A WIRRAL butterfly park is set to spread its wings even further after its most successful summer to date.

Beneficial wildlife management of New Ferry Butterfly Park – which is used by both young and old alike for education, training and recreation – is to be extended further thanks to money donated by Wirral Friends of the Earth and a Voluntary and Community Action Wirral Grant.

The park - which attracted almost 2,500 visitors during the summer months with 1,500 butterfly sightings recorded – was created from a former railway goods yard more than 10 years ago and since then has become hugely popular.

The funds will allow this to continue and have already gone towards creating a strip of rubble, suckering plum and snowberry between the park gates and the Bebington Aldi for planting a boundary hedge.

Local volunteers, plus a party of students from Liverpool John Moore University Conservation Society, worked together to plant 100 shrubs to establish a species rich hedge for bees and butterflies.

Paul Loughnane, honorary reserve manager of this Cheshire Wildlife Trust reserve, said: “Hedgerows are still in decline and it’s great to be able to create wildlife hedges.
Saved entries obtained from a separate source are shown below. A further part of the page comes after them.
* a (110) superlattice of perovskite SrTiO3 and LaAlO3, 1 and 1 cation planes in turn, stress-free, space group Pmma: r2SCAN+rVV10 (remark: not checked against measurements) average distance from Ti to its bonded neighbors 1.938 Å, shortest Ti–ligand distance 1.935 Å, effective co-ordination number of titanium 6, largest titanium shift from the ideal position 0.00 Å, largest oxygen shift from the ideal position 0.22 Å
* Al-doped anatase TiO2 with 2 Al substituting for Ti and 1 oxygen vacancy per 16 formula units, energetically most favorable arrangement found, stress-free cell (P2/m): r2SCAN+rVV10 (remark: not checked against measurements; its symmetry isn't settled) average distance from Ti to its bonded neighbors 1.933 Å, shortest Ti–ligand distance 1.772 Å, effective co-ordination number of titanium 5.8, largest titanium shift from the ideal position 0.28 Å, average distance from Al to its bonded neighbors 1.855 Å, shortest Al–ligand distance 1.818 Å
* TiO2 (rutile phase, 8-f.u. supercell, 4 Ti replaced with Zr), single quasirandom supercell with Cm symmetry at zero stress: r2SCAN+rVV10 (remark: not checked against measurements; its symmetry isn't settled) average distance from Ti to its bonded neighbors 1.962 Å, shortest Ti–ligand distance 1.855 Å, effective co-ordination number of titanium 5.7, largest titanium shift from the ideal position 0.17 Å, average distance from Zr to its bonded neighbors 2.084 Å, shortest Zr–ligand distance 2.030 Å
* TiO2 (rutile phase, 8-f.u. supercell, 1 Ti replaced with Si), P-1 structure, constrained to the IrO2 lattice in the (101) film plane: r2SCAN+rVV10 (remark: not checked against measurements) average distance from Ti to its bonded neighbors 1.945 Å, shortest Ti–ligand distance 1.875 Å, effective co-ordination number of titanium 5.8, largest titanium shift from the ideal position 0.15 Å, average distance from Si to its bonded neighbors 1.807 Å, shortest Si–ligand distance 1.779 Å
* brookite TiO2 with 2 Al for Ti and 2 Cl for O in 8 formula units, most stable configuration found, fully relaxed cell, P21 symmetry: r2SCAN+rVV10 (remark: not checked against measurements; the brookite cell's phonons weren't tested) average distance from Ti to its bonded neighbors 1.948 Å, effective co-ordination number of titanium 5.4, average distance from Al to its bonded neighbors 1.828 Å, effective co-ordination number of aluminum 4.2
* periodic stack of TiO2 and SiO2 (001) layers sharing one rutile lattice, sublayers of 2 and 1 cation planes, respectively, stress-free P21/c structure: r2SCAN+rVV10 (remark: not checked against measurements) average distance from Ti to its bonded neighbors 1.951 Å, shortest Ti–ligand distance 1.931 Å, effective co-ordination number of titanium 6, largest titanium shift from the ideal position 0.03 Å, average distance from Si to its bonded neighbors 1.789 Å, shortest Si–ligand distance 1.773 Å
* La-substituted rutile TiO2 with interstitial hydrogen (8-f.u. supercell, 1 La_Ti, 1 H_i), most stable configuration found, fully relaxed cell, P1 symmetry: r2SCAN+rVV10 (remark: not checked against measurements; the rutile cell is partly reconstructed) average distance from Ti to its bonded neighbors 1.922 Å, shortest Ti–ligand distance 1.772 Å, effective co-ordination number of titanium 5.2, largest titanium shift from the ideal position 0.55 Å, average distance from La to its bonded neighbors 2.373 Å, shortest La–ligand distance 2.294 Å
* anatase TiO2 with 1 Sn for Ti in 16 formula units, stress-free, space group P-4m2: r2SCAN+rVV10 (remark: not checked against measurements) average distance from Ti to its bonded neighbors 1.947 Å, shortest Ti–ligand distance 1.891 Å, effective co-ordination number of titanium 5.9, largest titanium shift from the ideal position 0.07 Å, average distance from Sn to its bonded neighbors 2.026 Å, shortest Sn–ligand distance 2.009 Å
* α-PbO2 phase of TiO2 with 1 Dy substituting for Ti and 1 F for O per 8-formula-unit cell, most stable configuration found, fully relaxed cell, P1 symmetry: r2SCAN+rVV10 (remark: not checked against measurements; the α-PbO2-type cell is partly reconstructed; the α-PbO2-type cell's phonons weren't tested) average distance from Ti to its bonded neighbors 1.935 Å, effective co-ordination number of titanium 5.3, average distance from Dy to its bonded neighbors 2.206 Å, effective co-ordination number of dysprosium 5.8
* anatase cell of 16 TiO2 units with Ga occupying 3 of the Ti sites and 1 of the interstitial sites, most stable configuration found, fully relaxed cell, P1 symmetry: r2SCAN+rVV10 (remark: not checked against measurements) average distance from Ti to its bonded neighbors 1.945 Å, effective co-ordination number of titanium 5.8, average distance from Ga to its bonded neighbors 1.948 Å, effective co-ordination number of gallium 5.6
* rutile polymorph of TiO2, (111) film strained 50% of the way to the lattice of SnO2, space group Cc: r2SCAN+rVV10 (remark: not checked against measurements) average distance from Ti to its bonded neighbors 1.959 Å, shortest Ti–ligand distance 1.871 Å, effective co-ordination number of titanium 5.7, largest titanium shift from the ideal position 0.13 Å, largest oxygen shift from the ideal position 0.03 Å
* 8-formula-unit anatase TiO2 cell containing 1 substitutional Ga_Ti and 1 interstitial H_i, most stable configuration found, fully relaxed cell, P1 symmetry: r2SCAN+rVV10 (remark: not checked against measurements) average distance from Ti to its bonded neighbors 1.944 Å, effective co-ordination number of titanium 5.9, average distance from Ga to its bonded neighbors 1.966 Å, effective co-ordination number of gallium 6, average distance from H to its bonded neighbors 0.979 Å, effective co-ordination number of hydrogen 1
* anatase-phase TiO2 in which 1 Lu and 1 Ta replace Ti atoms in a cell of 8 formula units, most stable configuration found, fully relaxed cell, P2 symmetry: r2SCAN+rVV10 (remark: not checked against measurements) average distance from Ti to its bonded neighbors 1.955 Å, effective co-ordination number of titanium 5.9, average distance from Lu to its bonded neighbors 2.119 Å, effective co-ordination number of lutetium 5.8, average distance from Ta to its bonded neighbors 1.956 Å, effective co-ordination number of tantalum 5.6
* TiO2 (rutile phase, 8-f.u. supercell, 1 Ti replaced with Ge), (001) film, +2% epitaxial strain, P-1 structure: r2SCAN+rVV10 (remark: not checked against measurements) average distance from Ti to its bonded neighbors 1.956 Å, shortest Ti–ligand distance 1.862 Å, effective co-ordination number of titanium 5.8, largest titanium shift from the ideal position 0.14 Å, average distance from Ge to its bonded neighbors 1.913 Å, shortest Ge–ligand distance 1.882 Å
* oxygen-deficient Ba-doped rutile TiO2 (1 Ti-site Ba and 1 O vacancy in 8 f.u.), stress-free Cm structure, most stable atomic arrangement found: r2SCAN+rVV10 (remark: not checked against measurements; the rutile cell is partly reconstructed) average distance from Ti to its bonded neighbors 1.901 Å, shortest Ti–ligand distance 1.709 Å, effective co-ordination number of titanium 4.9, largest titanium shift from the ideal position 0.74 Å, average distance from Ba to its bonded neighbors 2.607 Å, shortest Ba–ligand distance 2.461 Å
* Y/V co-substituted anatase TiO2 with 1 Y and 1 V on the Ti sublattice per 8 f.u., stress-free Cm structure, most stable atomic arrangement found: r2SCAN+rVV10 (remark: not checked against measurements) average distance from Ti to its bonded neighbors 1.937 Å, effective co-ordination number of titanium 5.7, average distance from Y to its bonded neighbors 2.226 Å, effective co-ordination number of yttrium 5.8, average distance from V to its bonded neighbors 1.790 Å, effective co-ordination number of vanadium 4.8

“The planted species included the caterpillar food plants, holly for holly blue butterflies, purging buckthorn for brimstone butterflies, hawthorn for hedgerow robustness and wild privet as a great nectar source for summer butterflies.

“New Ferry Butterfly Park now boasts over 400 metres of well-maintained wildlife rich hedgerow, which gives the park a countryside feel. 

“The first steps have been taken here, to transform this derelict corner of New Ferry into a wildlife haven. 

“These small incremental changes year on year bring a great improvement in the long term.”